Washington – President Donald Trump’s new national security adviser plans to dramatically cut the White House foreign policy unit as it comes under scrutiny over a whistleblower’s complaint that launched an impeachment inquiry by Congress.

National security adviser Robert O’Brien said late Thursday that he wants to gradually eliminate about half of the 178 staff members of the National Security Council over the next 15 months.

O’Brien, who recently took over after national security adviser John Bolton was ousted by the president, portrayed the cuts as an effort to return to staffing levels of the past.

National security adviser Robert O'Brien talks with reporters before boarding Air Force One with President Donald Trump at Los Angeles International Airport, Wednesday, Sept. 18, 2019, in Los Angeles.

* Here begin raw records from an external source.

According to transition-state theory on rev-vdW-DF2//r2SCAN+rVV10, (benzene)(1,3-cyclohexadiene)ruthenium adsorbed on a full inhibitor layer of (dimethylamino)trimethylsilane (bound by SiMe3(NMe2) → SiC5H14N* + ½ H2; 1.9 per nm²) on bare (0001) face of ruthenium (surface cell area 1.57 nm², p = 10 Pa) (remark: not checked against measurements; with estimated vibrations) has a base-10 logarithm of the equilibrium fractional coverage of the intact adsorbate at 250 °C, without reactions of -9.6.
According to transition-state theory on HSE06-D3(BJ)//r2SCAN+rVV10, AsH3 adsorbed on Si(100)-(2×1) with two Cl per dimer, one on each dimer atom (surface cell area 1.18 nm², p = 10 Pa) (remark: not checked against measurements) has a base-10 logarithm of the equilibrium fractional coverage of the intact adsorbate at 250 °C, without reactions of -8.5.
According to transition-state theory on r2SCAN+rVV10, HfCl4 adsorbed on a full inhibitor layer of isopropanol (bound by iPrOH → C3H7O* + ½ H2; 4.0 per nm²), less one molecule per cell, on bare W(110) (1.48 nm² cell, gas at 10 Pa) (remark: not checked against measurements; with estimated vibrations) has a base-10 logarithm of the equilibrium fractional coverage of the intact adsorbate at 250 °C, without reactions of -9.9.
At the transition-state theory on HSE06-D3(BJ)//r2SCAN+rVV10 level, isopropoxodimethylaluminium adsorbed on native copper oxide modeled as Cu2O(100) with 5.6 bridging OH nm⁻² (surface cell area 1.43 nm², p = 10 Pa) (remark: not checked against measurements; includes a rearrangement of the surface) shows a base-10 logarithm of the equilibrium fractional coverage of the intact adsorbate at 250 °C, without reactions of 0.0.
According to transition-state theory on rev-vdW-DF2//r2SCAN+rVV10, RuO4 adsorbed on a full inhibitor layer of butylphosphonic acid (bound by BuPO3H2 → PC4H10O3* + ½ H2; 5.6 per nm²), less one molecule per cell, on bare TiN(100) surface (surface cell area 1.78 nm², p = 10 Pa) (remark: not checked against measurements; its electronic state is in doubt; the adsorbed precursor is ionized, so this holds only at about one per cell; with estimated vibrations) has a base-10 logarithm of the equilibrium fractional coverage of the intact adsorbate at 250 °C, without reactions of -2.1.
At the transition-state theory on r2SCAN+rVV10 level, MoO2Cl2 adsorbed on a full inhibitor layer of butanethiol (bound by BuSH → C4H9S* + ½ H2; 6.1 per nm²), less one molecule per cell, on bare (0001) face of cobalt (surface cell area 1.47 nm², p = 10 Pa) (remark: not checked against measurements; with estimated vibrations) shows a base-10 logarithm of the equilibrium fractional coverage of the intact adsorbate at 400 °C, without reactions of 0.0.
According to transition-state theory on ωB97M-V//r2SCAN+rVV10, methoxo(methyl)bis(methylcyclopentadienyl)hafnium adsorbed on a full inhibitor layer of butylphosphonic acid (bound by BuPO3H2 + OH* → PC4H10O3* + H2O; 3.4 per nm²), less one molecule per cell, on amorphous SiO2 with 4.1×10¹⁴ OH/cm² (surface cell area 1.45 nm², p = 10 Pa) (remark: not checked against measurements; a better pose may have been missed; one patch of a glass that a learned potential made; the slab has a lower form; with estimated vibrations) has a base-10 logarithm of the equilibrium fractional coverage of the intact adsorbate at 250 °C, without reactions of -6.1.
At the transition-state theory on rev-vdW-DF2//r2SCAN+rVV10 level, MoO2Br2 adsorbed on bare (110) face of molybdenum (surface cell area 1.12 nm², p = 10 Pa) (remark: this method missed its lab check on desorption; the adsorbed molecule has a nearly broken bond) shows a base-10 logarithm of the equilibrium fractional coverage of the intact adsorbate at 250 °C, without reactions of 0.0.
According to transition-state theory on HSE06-D3(BJ)//r2SCAN+rVV10, TiCl4 adsorbed on a full inhibitor layer of butanethiol (bound by BuSH + OH* → C4H9S* + H2O; 2.7 per nm²), less one molecule per cell, on amorphous TiO2 with 4.1×10¹⁴ OH/cm² (surface cell area 1.46 nm², p = 10 Pa) (remark: not checked against measurements; one patch of a glass that a learned potential made; with estimated vibrations) has a base-10 logarithm of the equilibrium fractional coverage of the intact adsorbate at 250 °C, without reactions of 0.0.
At the transition-state theory on ωB97M-V//r2SCAN+rVV10 level, Mo(CO)6 adsorbed on amorphous InGaZnO4 with 6.9×10¹⁴ OH/cm² (surface cell area 1.16 nm², p = 10 Pa) (remark: not checked against measurements; one patch of a glass that a learned potential made; the slab has a lower form) shows a base-10 logarithm of the equilibrium fractional coverage of the intact adsorbate at 250 °C, without reactions of -6.5.
According to transition-state theory on rev-vdW-DF2//r2SCAN+rVV10, HfCl4 adsorbed on a full inhibitor layer of HCOOH (bound by HCOOH → CHO2* + ½ H2; 6.7 per nm²) on bare Cu(111) (1.48 nm² cell, gas at 10 Pa) (remark: not checked against measurements; the inhibitors move aside, over an unknown barrier; with estimated vibrations) has a base-10 logarithm of the equilibrium fractional coverage of the intact adsorbate at 250 °C, without reactions of -0.1.
According to transition-state theory on optB88-vdW//r2SCAN+rVV10, MoO2Cl2 adsorbed on a full inhibitor layer of butyl(dimethylamino)dimethylsilane (bound by SiMe2(nBu)(NMe2) + H* → SiC6H15* + C2H7N; 2.7 per nm²), less one molecule per cell, on amorphous Al2O3 with 7.2×10¹⁴ OH/cm² (surface cell area 1.11 nm², p = 10 Pa) (remark: not checked against measurements; one patch of a glass that a learned potential made; the reference layer relaxed to a lower form; the slab has a lower form; with estimated vibrations) has a base-10 logarithm of the equilibrium fractional coverage of the intact adsorbate at 400 °C, without reactions of -6.9.
According to transition-state theory on rev-vdW-DF2//r2SCAN+rVV10, (cyclopentadienyl)tris(dimethylamido)hafnium adsorbed on a full inhibitor layer of butanal (bound by butanal → C4H8O*; 0.9 per nm²) on amorphous Si3N4 with 4.3 NH2 and 4.3 NH per nm² (1.16 nm² cell, gas at 10 Pa) (remark: not checked against measurements; one patch of a glass that a learned potential made; the slab has a lower form; with estimated vibrations) has a base-10 logarithm of the equilibrium fractional coverage of the intact adsorbate at 250 °C, without reactions of -6.6.
According to transition-state theory on ωB97M-V//r2SCAN+rVV10, tetrakis(dimethylamido)hafnium adsorbed on a full inhibitor layer of methoxytrimethylsilane (bound by SiMe3(OMe) + H* → SiC3H9* + CH4O; 2.5 per nm²), less one molecule per cell, on amorphous HfO2 with 6.7 OH per nm² (1.19 nm² cell, gas at 10 Pa) (remark: not checked against measurements; one patch of a glass that a learned potential made; with estimated vibrations) has a base-10 logarithm of the equilibrium fractional coverage of the intact adsorbate at 250 °C, without reactions of -5.2.
At the transition-state theory on rev-vdW-DF2//r2SCAN+rVV10 level, MoO2Cl2 adsorbed on a full inhibitor layer of ethanol (bound by EtOH + OH* → C2H5O* + H2O; 4.5 per nm²), less one molecule per cell, on hydroxylated monoclinic ZrO2(-111) with 4.5 bridging OH nm⁻² (surface cell area 1.33 nm², p = 10 Pa) (remark: not checked against measurements; with estimated vibrations) shows a base-10 logarithm of the equilibrium fractional coverage of the intact adsorbate at 400 °C, without reactions of -2.4.
At the transition-state theory on ωB97M-V//r2SCAN+rVV10 level, bis(ethylcyclopentadienyl)ruthenium adsorbed on a full inhibitor layer of acetic acid (bound by AcOH + OH* → C2H3O2* + H2O; 3.9 per nm²), less one molecule per cell, on amorphous Ta2O5 with 4.7×10¹⁴ OH/cm² (surface cell area 1.27 nm², p = 10 Pa) (remark: not checked against measurements; one patch of a glass that a learned potential made; the slab has a lower form; with estimated vibrations) shows a base-10 logarithm of the equilibrium fractional coverage of the intact adsorbate at 250 °C, without reactions of -0.3.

He told NSC employees at a town hall meeting that the size of the staff grew to more than 200 under the Obama administration and that he wants to return it to the level it was under President George W. Bush and have about 100 people by the end of January.

“It just ballooned into a massive, you know, bureaucracy … under the last administration,” he said in an interview later on the Fox Business Network program “Lou Dobbs Tonight.”

Trump has also complained about the unidentified whistleblower and people in the NSC who apparently provided that person with information about a July 25 phone call he had with the Ukrainian president in which he pressed for an investigation of a political rival while his administration was delaying badly needed military aid to the Eastern European nation.

The complaint is now the central focus of the impeachment inquiry.

A senior administration official said Friday that the cuts were not related to the leaks and that the NSC would reduce employees through attrition by not replacing people as they finish their assignments at the White House.

A former staffer said there are a few areas of NSC that could be trimmed, but that some current staff members already work 60 to 70 hours a week and they worry that the job of providing the president with national security policy options will diminish as the unit shrinks. The staffer spoke on condition of anonymity to discuss the staff reductions announced at the closed-door town hall meeting.